[What the exercise asks]:
Using the documentation for the Catch Per Unit Effort simulator, please answer these short questions.
1. What are the names of the two numeric columns that the catch table must have at minimum?
2. What is the default value of context.fields?
3. What does the reps parameter set, and what is its default?

[Extracted text]:
#' Catch Per Unit Effort simulator
#'
#' Estimates the relationship between a denominator and a numerator variable over time
#'
#' @param catch Data table (or object that can be coerced to one) with, minimally, two numeric columns called Start and End.
#' @param effort Data table (or object that can be coerced to one) with, minimally, two numeric columns called Start and End.
#' @param wt.catch Numeric vector: the weight to be applied to each row in `catch', or a constant weight to be applied to all.
#' Defaults to 1.
#' @param wt.effort Numeric vector: the weight to be applied to each row in `effort`, or a constant weight to be applied to all.
#' Defaults to 1.
#' @param context.fields Character vector specifying the column(s) in data which define the minimal stratigraphic entities to analyse.
#' Defaults to "ID".
#' @param UoA Unit of Analysis: character vector of names of additional columns by which to group data when aggregating weights,
#' on top of those specified in context.field. For example, should different taxa be lumped together when analysing bone remains
#' from a table of contexts? Defaults to NULL.
#' @param quant.list Numeric vector of quantiles to be calculated in a summary table. Defaults to c(0.025,0.25,0.5,0.75,0.975).
#' @param start.date Numeric: the start of time period to be considered. Defaults to lowest value in data$Start.
#' @param end.date Numeric: the end of time period to be considered. Defaults to highest value in data$End.
#' @param bin.width Numeric: the resolution of the analysis, in units of time. Defaults to 100.
#' @param reps Integer: the number of times the simulation will be run. Defaults to 100.
#' @param RoC Rate of Change. Logical: should rates of change between adjacent bins be calculated alongside the raw counts?

[Dataset records]:
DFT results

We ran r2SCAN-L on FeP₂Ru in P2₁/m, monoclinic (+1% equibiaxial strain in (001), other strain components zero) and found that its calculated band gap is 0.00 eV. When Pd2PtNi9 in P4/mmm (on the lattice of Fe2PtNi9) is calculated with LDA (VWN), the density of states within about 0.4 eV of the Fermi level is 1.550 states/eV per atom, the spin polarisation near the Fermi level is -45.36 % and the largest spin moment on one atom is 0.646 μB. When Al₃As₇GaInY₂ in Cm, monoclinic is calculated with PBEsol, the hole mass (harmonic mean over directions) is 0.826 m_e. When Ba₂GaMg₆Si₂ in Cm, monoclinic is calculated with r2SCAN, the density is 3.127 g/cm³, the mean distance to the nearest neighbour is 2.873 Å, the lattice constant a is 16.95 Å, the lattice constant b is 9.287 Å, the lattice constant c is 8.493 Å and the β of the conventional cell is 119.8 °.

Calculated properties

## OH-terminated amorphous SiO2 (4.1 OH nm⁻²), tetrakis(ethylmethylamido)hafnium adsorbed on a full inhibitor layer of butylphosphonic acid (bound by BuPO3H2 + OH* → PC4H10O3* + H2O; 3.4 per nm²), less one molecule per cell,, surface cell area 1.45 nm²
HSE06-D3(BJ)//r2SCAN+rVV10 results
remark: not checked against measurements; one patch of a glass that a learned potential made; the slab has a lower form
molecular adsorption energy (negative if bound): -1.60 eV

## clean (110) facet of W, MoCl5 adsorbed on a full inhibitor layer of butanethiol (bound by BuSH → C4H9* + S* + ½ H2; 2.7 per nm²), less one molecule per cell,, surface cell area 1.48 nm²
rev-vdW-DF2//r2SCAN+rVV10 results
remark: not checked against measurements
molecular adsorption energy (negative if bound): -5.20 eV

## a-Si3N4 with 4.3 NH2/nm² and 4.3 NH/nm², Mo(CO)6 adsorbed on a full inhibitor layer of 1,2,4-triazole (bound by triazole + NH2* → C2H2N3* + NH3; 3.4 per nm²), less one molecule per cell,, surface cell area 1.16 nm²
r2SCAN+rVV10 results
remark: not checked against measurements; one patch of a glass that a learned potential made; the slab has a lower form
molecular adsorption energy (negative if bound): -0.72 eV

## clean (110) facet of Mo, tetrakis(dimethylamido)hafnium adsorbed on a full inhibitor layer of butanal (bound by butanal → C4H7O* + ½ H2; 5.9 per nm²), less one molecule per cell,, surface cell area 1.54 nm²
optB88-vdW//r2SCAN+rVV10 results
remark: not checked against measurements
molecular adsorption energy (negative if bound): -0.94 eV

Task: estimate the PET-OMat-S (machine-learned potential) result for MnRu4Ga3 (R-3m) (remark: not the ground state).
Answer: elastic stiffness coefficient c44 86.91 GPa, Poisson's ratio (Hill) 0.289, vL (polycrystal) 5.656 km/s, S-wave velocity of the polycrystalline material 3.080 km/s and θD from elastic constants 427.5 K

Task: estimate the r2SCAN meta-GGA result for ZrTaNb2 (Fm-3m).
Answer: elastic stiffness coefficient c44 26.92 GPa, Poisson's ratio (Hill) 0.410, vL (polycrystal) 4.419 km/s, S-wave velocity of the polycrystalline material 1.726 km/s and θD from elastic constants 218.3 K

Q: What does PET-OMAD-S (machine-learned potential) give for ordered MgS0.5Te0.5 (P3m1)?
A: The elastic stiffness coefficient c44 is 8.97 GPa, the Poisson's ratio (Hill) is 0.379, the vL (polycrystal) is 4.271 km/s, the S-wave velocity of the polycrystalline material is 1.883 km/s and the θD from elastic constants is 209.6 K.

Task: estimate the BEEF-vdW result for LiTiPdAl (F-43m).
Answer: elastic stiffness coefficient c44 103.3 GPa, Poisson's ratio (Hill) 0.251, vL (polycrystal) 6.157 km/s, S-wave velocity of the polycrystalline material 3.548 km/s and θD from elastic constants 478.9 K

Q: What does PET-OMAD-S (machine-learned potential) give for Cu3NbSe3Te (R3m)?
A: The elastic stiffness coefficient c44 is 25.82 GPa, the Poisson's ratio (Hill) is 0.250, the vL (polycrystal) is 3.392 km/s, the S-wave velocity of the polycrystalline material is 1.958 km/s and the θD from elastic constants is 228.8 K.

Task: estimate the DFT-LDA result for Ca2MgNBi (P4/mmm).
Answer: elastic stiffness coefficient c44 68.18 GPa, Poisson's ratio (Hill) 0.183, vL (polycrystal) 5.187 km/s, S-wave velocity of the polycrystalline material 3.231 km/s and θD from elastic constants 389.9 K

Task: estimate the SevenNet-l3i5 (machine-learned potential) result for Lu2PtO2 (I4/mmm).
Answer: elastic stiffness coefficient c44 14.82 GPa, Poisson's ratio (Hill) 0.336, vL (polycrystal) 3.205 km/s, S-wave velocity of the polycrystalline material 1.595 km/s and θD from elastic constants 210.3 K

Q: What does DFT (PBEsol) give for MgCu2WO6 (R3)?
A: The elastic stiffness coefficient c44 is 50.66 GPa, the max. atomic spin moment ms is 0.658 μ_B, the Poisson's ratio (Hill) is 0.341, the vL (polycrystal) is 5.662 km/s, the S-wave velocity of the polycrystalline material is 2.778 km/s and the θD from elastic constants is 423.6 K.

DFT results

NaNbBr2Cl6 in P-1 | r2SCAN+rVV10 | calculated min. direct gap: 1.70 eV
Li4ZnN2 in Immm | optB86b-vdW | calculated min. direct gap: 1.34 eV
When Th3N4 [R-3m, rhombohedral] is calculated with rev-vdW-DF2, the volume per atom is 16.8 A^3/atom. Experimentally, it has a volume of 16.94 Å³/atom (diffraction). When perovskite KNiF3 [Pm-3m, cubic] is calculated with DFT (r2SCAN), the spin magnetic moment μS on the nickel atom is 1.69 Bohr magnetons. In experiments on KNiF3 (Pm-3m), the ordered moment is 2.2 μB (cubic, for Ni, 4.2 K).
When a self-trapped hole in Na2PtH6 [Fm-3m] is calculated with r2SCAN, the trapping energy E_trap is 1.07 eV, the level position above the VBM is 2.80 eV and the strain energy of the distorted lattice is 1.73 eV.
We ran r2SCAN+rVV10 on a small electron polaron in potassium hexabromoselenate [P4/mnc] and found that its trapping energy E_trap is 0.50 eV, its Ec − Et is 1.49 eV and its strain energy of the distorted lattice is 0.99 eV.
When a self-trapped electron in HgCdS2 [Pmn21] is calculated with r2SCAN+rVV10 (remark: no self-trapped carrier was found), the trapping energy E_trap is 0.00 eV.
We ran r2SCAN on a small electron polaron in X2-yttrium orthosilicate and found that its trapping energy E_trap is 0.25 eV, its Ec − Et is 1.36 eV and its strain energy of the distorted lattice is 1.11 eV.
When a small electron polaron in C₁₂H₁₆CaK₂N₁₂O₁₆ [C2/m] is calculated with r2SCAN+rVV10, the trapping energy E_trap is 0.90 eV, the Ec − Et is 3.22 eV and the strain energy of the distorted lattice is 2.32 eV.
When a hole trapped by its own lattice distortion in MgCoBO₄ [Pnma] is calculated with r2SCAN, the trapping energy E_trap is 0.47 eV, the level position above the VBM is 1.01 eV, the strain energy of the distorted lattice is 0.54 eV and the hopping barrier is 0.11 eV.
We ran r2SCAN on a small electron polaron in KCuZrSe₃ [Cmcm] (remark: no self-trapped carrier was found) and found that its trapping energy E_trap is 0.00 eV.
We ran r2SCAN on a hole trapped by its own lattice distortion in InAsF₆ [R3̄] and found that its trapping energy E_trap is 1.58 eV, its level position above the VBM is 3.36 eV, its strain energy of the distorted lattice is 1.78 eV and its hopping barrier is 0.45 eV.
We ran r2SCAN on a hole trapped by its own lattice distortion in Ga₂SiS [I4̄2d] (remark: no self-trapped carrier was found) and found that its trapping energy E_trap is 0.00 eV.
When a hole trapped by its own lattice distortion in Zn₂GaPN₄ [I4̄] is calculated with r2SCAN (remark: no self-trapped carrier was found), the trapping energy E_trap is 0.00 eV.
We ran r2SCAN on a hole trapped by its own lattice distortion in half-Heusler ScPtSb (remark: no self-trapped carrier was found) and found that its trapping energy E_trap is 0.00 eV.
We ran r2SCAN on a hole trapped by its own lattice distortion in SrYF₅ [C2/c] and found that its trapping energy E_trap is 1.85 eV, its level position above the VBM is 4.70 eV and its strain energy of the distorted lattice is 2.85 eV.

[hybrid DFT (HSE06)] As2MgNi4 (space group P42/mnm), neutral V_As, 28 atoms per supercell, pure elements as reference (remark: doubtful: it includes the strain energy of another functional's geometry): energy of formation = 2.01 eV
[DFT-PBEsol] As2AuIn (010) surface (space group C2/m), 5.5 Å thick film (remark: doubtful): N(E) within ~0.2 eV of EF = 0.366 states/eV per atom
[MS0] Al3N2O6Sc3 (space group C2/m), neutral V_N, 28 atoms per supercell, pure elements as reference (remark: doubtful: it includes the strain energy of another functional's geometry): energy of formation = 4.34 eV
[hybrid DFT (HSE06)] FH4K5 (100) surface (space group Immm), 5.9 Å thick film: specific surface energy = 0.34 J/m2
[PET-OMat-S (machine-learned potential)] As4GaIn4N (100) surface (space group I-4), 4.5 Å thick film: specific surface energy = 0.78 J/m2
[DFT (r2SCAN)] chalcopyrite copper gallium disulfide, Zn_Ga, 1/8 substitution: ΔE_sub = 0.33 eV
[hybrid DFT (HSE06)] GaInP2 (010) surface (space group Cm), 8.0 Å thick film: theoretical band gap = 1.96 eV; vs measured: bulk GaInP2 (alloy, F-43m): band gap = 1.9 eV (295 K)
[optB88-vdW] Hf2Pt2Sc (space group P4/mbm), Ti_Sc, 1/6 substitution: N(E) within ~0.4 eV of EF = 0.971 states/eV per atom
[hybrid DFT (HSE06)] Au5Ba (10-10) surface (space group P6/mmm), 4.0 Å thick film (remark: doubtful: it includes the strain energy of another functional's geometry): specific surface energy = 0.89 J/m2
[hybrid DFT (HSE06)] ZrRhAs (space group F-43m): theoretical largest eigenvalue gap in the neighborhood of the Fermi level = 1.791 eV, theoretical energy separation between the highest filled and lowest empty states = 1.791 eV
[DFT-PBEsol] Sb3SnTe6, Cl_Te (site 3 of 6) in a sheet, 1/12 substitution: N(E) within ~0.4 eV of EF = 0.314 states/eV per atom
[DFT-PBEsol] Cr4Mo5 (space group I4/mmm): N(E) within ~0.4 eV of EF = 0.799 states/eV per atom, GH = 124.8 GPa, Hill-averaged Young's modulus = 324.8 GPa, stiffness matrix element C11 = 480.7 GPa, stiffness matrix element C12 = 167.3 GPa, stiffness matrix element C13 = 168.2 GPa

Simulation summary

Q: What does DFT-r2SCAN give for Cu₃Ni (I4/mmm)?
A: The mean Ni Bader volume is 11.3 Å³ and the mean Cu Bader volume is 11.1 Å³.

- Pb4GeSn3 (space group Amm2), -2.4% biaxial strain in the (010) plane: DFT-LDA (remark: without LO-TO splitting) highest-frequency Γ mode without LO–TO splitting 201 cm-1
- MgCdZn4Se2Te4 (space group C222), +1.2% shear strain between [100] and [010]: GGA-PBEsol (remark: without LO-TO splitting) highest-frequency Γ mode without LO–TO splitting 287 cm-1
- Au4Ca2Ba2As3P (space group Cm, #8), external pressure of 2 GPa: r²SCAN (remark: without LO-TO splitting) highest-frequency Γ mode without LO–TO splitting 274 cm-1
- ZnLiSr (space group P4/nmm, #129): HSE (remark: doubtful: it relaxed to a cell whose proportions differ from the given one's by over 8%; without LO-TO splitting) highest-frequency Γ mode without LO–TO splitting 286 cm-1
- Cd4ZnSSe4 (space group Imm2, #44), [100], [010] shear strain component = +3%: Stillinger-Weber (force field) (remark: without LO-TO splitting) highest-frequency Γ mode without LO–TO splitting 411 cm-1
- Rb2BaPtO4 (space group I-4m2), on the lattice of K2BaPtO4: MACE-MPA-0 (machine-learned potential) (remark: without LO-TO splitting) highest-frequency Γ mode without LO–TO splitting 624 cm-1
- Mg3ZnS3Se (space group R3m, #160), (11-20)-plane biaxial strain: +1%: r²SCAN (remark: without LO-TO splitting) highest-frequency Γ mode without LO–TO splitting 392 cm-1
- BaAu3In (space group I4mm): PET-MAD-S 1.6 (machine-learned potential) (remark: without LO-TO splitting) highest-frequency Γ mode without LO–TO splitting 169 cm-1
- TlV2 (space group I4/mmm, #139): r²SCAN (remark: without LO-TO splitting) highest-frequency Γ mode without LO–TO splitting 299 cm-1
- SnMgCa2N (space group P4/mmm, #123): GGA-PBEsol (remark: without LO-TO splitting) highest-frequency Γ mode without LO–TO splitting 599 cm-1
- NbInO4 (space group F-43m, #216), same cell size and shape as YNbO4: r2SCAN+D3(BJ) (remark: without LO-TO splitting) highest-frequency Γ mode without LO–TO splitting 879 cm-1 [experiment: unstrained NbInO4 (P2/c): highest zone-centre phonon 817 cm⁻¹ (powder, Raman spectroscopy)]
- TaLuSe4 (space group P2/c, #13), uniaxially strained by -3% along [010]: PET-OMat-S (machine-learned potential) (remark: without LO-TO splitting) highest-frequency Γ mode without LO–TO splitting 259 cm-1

[Completed exercise]:
1. Start and End.
2. "ID".
3. The number of times the simulation will be run; it defaults to 100.